I replied and asked which pieces would he/she be looking at.  The person then expressed interest in 2 pieces from my instagram account, to which I reply with all the details including price, payment and complimentary shipping (assuming the person is based in Singapore).  The total cost of the artwork is SG$220.

It then gets really weird, because the person responds with a longer email stating,

"I am interested in the pieces and I'm ready for immediate purchase and my private mover will pickup the piece from your location once the payment is made. I would like you to make additional custom purchase link of $405.00 which my private mover charges for the pickup, shipping of the piece and also moving of our other personal effects to our beach house where we are celebrating our wedding anniversary. All you have to do is to deduct the due amount for the piece and remit the
additional shipping fees to my shipping agent through PayPal in order for them to schedule the pickup from your location. Kindly get back to me as soon as possible so I can make the payment today.

Thank You."

Well, the person was polite, but the thing that stuck out like a sore thumb is "All you have to do is to deduct the due amount for the piece and remit the additional shipping fees to my shipping agent through PayPal in order for them to schedule the pickup from your location. "

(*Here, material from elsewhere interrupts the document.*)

First-principles data

Task: estimate the MACE-MPA-0 (machine-learned potential) result for rhombohedral TaNbMn₂Ru₄ (R3̄m) (-3% biaxial strain in the (0001) plane, other dimensions held).
Answer: energy relative to the unstrained cell 51.05 meV/atom and mean in-plane stress, positive in tension -19.54 GPa

Q: What does PBE0 give for rhombohedral Pb₄S₃Se (R3̄m) (-3% biaxial strain in the (0001) plane, other dimensions held)?
A: The theoretical smallest direct gap is 0.917 eV.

Why would I pay $185 to ship my own artwork to a potential buyer? Initially, I thought it was some sort of mistake, but then when I started typing my response, my instincts kicked in and I immediately thought, "It's a SCAM!".  I quickly googled and lo and behold, yes, it was a scam. I didn't even bother to reply.

What Should  You Look Out For?

a) They want you to send money to them for shipping (or other things)
b) It's an immediate purchase
c) They don't tell you in the first instance which pieces they would like to purchase. This is what happened in my case - they just sent an email saying that they would like to purchase my art and that was it. Nor did they say that they were textile art lovers or art lovers in general.
d) When they did send me the images of pieces they were intending to buy, they had chosen close up shots of the creations.  That should have set my alarm bells ringing in the first instance!

What other tips do you have on how to spot an art scam?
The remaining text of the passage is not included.